EXERCISE DIRECTIONS -
Every line of the data below must be given again exactly.

DATASET EXTRACT -

***

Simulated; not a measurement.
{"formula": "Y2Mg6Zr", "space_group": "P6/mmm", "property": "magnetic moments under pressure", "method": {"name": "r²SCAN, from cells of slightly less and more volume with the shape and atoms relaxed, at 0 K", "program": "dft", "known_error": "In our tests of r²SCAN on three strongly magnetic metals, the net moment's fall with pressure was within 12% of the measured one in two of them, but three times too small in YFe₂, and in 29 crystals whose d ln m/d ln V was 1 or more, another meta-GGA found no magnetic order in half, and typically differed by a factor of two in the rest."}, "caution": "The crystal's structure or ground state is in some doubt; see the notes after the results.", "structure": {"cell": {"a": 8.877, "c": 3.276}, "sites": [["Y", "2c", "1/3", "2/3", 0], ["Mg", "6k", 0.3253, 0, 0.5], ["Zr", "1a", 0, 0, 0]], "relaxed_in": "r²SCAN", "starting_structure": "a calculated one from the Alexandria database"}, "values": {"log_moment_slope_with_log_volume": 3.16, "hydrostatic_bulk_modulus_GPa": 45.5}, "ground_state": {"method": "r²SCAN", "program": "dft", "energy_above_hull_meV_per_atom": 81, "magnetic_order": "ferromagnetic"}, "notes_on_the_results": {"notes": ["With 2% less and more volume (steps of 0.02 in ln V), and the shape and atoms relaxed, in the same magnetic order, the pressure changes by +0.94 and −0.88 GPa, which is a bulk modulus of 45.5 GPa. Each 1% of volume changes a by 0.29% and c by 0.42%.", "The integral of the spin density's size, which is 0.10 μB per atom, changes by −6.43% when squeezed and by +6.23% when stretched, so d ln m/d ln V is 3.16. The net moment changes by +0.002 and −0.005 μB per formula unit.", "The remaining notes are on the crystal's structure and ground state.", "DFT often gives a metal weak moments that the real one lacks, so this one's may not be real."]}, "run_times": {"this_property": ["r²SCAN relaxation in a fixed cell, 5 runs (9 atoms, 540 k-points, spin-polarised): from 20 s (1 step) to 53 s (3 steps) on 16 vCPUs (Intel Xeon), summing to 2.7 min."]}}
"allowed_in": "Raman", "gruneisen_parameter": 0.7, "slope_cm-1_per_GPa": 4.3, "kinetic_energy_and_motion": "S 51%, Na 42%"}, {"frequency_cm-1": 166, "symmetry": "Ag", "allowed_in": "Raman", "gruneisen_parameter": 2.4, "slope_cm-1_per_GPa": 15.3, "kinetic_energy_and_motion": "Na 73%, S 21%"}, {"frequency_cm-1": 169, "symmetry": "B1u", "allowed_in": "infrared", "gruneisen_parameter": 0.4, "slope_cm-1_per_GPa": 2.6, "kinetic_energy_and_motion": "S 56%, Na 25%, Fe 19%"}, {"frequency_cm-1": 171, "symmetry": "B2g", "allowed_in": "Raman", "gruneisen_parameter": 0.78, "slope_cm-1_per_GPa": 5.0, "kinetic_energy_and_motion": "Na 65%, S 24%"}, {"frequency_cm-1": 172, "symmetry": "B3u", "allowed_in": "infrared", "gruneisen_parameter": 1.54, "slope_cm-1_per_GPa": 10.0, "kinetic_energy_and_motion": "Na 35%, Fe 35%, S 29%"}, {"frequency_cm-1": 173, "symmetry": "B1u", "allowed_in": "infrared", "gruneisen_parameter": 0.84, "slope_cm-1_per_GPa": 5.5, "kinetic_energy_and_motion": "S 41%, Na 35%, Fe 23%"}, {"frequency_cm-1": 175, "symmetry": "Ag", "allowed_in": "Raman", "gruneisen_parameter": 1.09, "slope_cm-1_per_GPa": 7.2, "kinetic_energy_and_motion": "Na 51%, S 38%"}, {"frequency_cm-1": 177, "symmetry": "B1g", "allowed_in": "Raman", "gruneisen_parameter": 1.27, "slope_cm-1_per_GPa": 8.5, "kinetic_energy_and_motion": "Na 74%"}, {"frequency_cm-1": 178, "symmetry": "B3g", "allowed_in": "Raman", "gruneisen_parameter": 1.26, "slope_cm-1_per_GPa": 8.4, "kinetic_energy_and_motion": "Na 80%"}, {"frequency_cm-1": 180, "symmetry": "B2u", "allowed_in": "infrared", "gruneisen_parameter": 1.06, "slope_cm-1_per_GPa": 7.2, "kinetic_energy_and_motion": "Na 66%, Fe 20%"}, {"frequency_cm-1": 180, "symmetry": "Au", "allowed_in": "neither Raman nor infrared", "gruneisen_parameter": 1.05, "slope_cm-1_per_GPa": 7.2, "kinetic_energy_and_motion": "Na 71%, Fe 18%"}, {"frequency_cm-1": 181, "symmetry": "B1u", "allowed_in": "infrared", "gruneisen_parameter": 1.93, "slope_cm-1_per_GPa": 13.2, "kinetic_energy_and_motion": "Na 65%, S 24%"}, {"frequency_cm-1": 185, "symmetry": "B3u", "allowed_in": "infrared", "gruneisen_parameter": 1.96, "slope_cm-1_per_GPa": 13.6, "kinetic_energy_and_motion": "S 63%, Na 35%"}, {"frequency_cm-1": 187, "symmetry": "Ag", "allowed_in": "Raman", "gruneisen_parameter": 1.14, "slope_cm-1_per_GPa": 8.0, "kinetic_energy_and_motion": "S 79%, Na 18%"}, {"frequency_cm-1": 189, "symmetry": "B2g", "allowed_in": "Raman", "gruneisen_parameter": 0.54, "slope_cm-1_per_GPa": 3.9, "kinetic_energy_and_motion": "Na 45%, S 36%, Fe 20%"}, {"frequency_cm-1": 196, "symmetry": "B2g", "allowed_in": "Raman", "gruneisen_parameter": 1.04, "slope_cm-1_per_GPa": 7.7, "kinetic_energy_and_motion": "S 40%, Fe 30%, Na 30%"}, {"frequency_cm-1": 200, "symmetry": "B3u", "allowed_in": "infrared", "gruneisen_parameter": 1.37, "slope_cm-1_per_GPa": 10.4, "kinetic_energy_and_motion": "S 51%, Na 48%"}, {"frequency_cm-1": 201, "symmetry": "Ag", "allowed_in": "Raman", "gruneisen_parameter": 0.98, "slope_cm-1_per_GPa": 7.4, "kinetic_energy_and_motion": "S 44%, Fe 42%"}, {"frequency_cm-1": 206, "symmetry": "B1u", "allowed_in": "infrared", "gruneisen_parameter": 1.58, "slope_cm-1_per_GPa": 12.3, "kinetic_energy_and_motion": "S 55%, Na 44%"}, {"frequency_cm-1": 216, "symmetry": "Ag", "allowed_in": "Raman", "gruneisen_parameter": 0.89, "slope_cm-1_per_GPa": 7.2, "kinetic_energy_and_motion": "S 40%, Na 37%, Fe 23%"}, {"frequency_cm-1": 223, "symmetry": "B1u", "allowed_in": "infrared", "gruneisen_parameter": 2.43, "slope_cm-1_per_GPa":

***

RESPONSE BELOW -
Simulated; not a measurement.
{"formula": "Y2Mg6Zr", "space_group": "P6/mmm", "property": "magnetic moments under pressure", "method": {"name": "r²SCAN, from cells of slightly less and more volume with the shape and atoms relaxed, at 0 K", "program": "dft", "known_error": "In our tests of r²SCAN on three strongly magnetic metals, the net moment's fall with pressure was within 12% of the measured one in two of them, but three times too small in YFe₂, and in 29 crystals whose d ln m/d ln V was 1 or more, another meta-GGA found no magnetic order in half, and typically differed by a factor of two in the rest."}, "caution": "The crystal's structure or ground state is in some doubt; see the notes after the results.", "structure": {"cell": {"a": 8.877, "c": 3.276}, "sites": [["Y", "2c", "1/3", "2/3", 0], ["Mg", "6k", 0.3253, 0, 0.5], ["Zr", "1a", 0, 0, 0]], "relaxed_in": "r²SCAN", "starting_structure": "a calculated one from the Alexandria database"}, "values": {"log_moment_slope_with_log_volume": 3.16, "hydrostatic_bulk_modulus_GPa": 45.5}, "ground_state": {"method": "r²SCAN", "program": "dft", "energy_above_hull_meV_per_atom": 81, "magnetic_order": "ferromagnetic"}, "notes_on_the_results": {"notes": ["With 2% less and more volume (steps of 0.02 in ln V), and the shape and atoms relaxed, in the same magnetic order, the pressure changes by +0.94 and −0.88 GPa, which is a bulk modulus of 45.5 GPa. Each 1% of volume changes a by 0.29% and c by 0.42%.", "The integral of the spin density's size, which is 0.10 μB per atom, changes by −6.43% when squeezed and by +6.23% when stretched, so d ln m/d ln V is 3.16. The net moment changes by +0.002 and −0.005 μB per formula unit.", "The remaining notes are on the crystal's structure and ground state.", "DFT often gives a metal weak moments that the real one lacks, so this one's may not be real."]}, "run_times": {"this_property": ["r²SCAN relaxation in a fixed cell, 5 runs (9 atoms, 540 k-points, spin-polarised): from 20 s (1 step) to 53 s (3 steps) on 16 vCPUs (Intel Xeon), summing to 2.7 min."]}}
"allowed_in": "Raman", "gruneisen_parameter": 0.7, "slope_cm-1_per_GPa": 4.3, "kinetic_energy_and_motion": "S 51%, Na 42%"}, {"frequency_cm-1": 166, "symmetry": "Ag", "allowed_in": "Raman", "gruneisen_parameter": 2.4, "slope_cm-1_per_GPa": 15.3, "kinetic_energy_and_motion": "Na 73%, S 21%"}, {"frequency_cm-1": 169, "symmetry": "B1u", "allowed_in": "infrared", "gruneisen_parameter": 0.4, "slope_cm-1_per_GPa": 2.6, "kinetic_energy_and_motion": "S 56%, Na 25%, Fe 19%"}, {"frequency_cm-1": 171, "symmetry": "B2g", "allowed_in": "Raman", "gruneisen_parameter": 0.78, "slope_cm-1_per_GPa": 5.0, "kinetic_energy_and_motion": "Na 65%, S 24%"}, {"frequency_cm-1": 172, "symmetry": "B3u", "allowed_in": "infrared", "gruneisen_parameter": 1.54, "slope_cm-1_per_GPa": 10.0, "kinetic_energy_and_motion": "Na 35%, Fe 35%, S 29%"}, {"frequency_cm-1": 173, "symmetry": "B1u", "allowed_in": "infrared", "gruneisen_parameter": 0.84, "slope_cm-1_per_GPa": 5.5, "kinetic_energy_and_motion": "S 41%, Na 35%, Fe 23%"}, {"frequency_cm-1": 175, "symmetry": "Ag", "allowed_in": "Raman", "gruneisen_parameter": 1.09, "slope_cm-1_per_GPa": 7.2, "kinetic_energy_and_motion": "Na 51%, S 38%"}, {"frequency_cm-1": 177, "symmetry": "B1g", "allowed_in": "Raman", "gruneisen_parameter": 1.27, "slope_cm-1_per_GPa": 8.5, "kinetic_energy_and_motion": "Na 74%"}, {"frequency_cm-1": 178, "symmetry": "B3g", "allowed_in": "Raman", "gruneisen_parameter": 1.26, "slope_cm-1_per_GPa": 8.4, "kinetic_energy_and_motion": "Na 80%"}, {"frequency_cm-1": 180, "symmetry": "B2u", "allowed_in": "infrared", "gruneisen_parameter": 1.06, "slope_cm-1_per_GPa": 7.2, "kinetic_energy_and_motion": "Na 66%, Fe 20%"}, {"frequency_cm-1": 180, "symmetry": "Au", "allowed_in": "neither Raman nor infrared", "gruneisen_parameter": 1.05, "slope_cm-1_per_GPa": 7.2, "kinetic_energy_and_motion": "Na 71%, Fe 18%"}, {"frequency_cm-1": 181, "symmetry": "B1u", "allowed_in": "infrared", "gruneisen_parameter": 1.93, "slope_cm-1_per_GPa": 13.2, "kinetic_energy_and_motion": "Na 65%, S 24%"}, {"frequency_cm-1": 185, "symmetry": "B3u", "allowed_in": "infrared", "gruneisen_parameter": 1.96, "slope_cm-1_per_GPa": 13.6, "kinetic_energy_and_motion": "S 63%, Na 35%"}, {"frequency_cm-1": 187, "symmetry": "Ag", "allowed_in": "Raman", "gruneisen_parameter": 1.14, "slope_cm-1_per_GPa": 8.0, "kinetic_energy_and_motion": "S 79%, Na 18%"}, {"frequency_cm-1": 189, "symmetry": "B2g", "allowed_in": "Raman", "gruneisen_parameter": 0.54, "slope_cm-1_per_GPa": 3.9, "kinetic_energy_and_motion": "Na 45%, S 36%, Fe 20%"}, {"frequency_cm-1": 196, "symmetry": "B2g", "allowed_in": "Raman", "gruneisen_parameter": 1.04, "slope_cm-1_per_GPa": 7.7, "kinetic_energy_and_motion": "S 40%, Fe 30%, Na 30%"}, {"frequency_cm-1": 200, "symmetry": "B3u", "allowed_in": "infrared", "gruneisen_parameter": 1.37, "slope_cm-1_per_GPa": 10.4, "kinetic_energy_and_motion": "S 51%, Na 48%"}, {"frequency_cm-1": 201, "symmetry": "Ag", "allowed_in": "Raman", "gruneisen_parameter": 0.98, "slope_cm-1_per_GPa": 7.4, "kinetic_energy_and_motion": "S 44%, Fe 42%"}, {"frequency_cm-1": 206, "symmetry": "B1u", "allowed_in": "infrared", "gruneisen_parameter": 1.58, "slope_cm-1_per_GPa": 12.3, "kinetic_energy_and_motion": "S 55%, Na 44%"}, {"frequency_cm-1": 216, "symmetry": "Ag", "allowed_in": "Raman", "gruneisen_parameter": 0.89, "slope_cm-1_per_GPa": 7.2, "kinetic_energy_and_motion": "S 40%, Na 37%, Fe 23%"}, {"frequency_cm-1": 223, "symmetry": "B1u", "allowed_in": "infrared", "gruneisen_parameter": 2.43, "slope_cm-1_per_GPa":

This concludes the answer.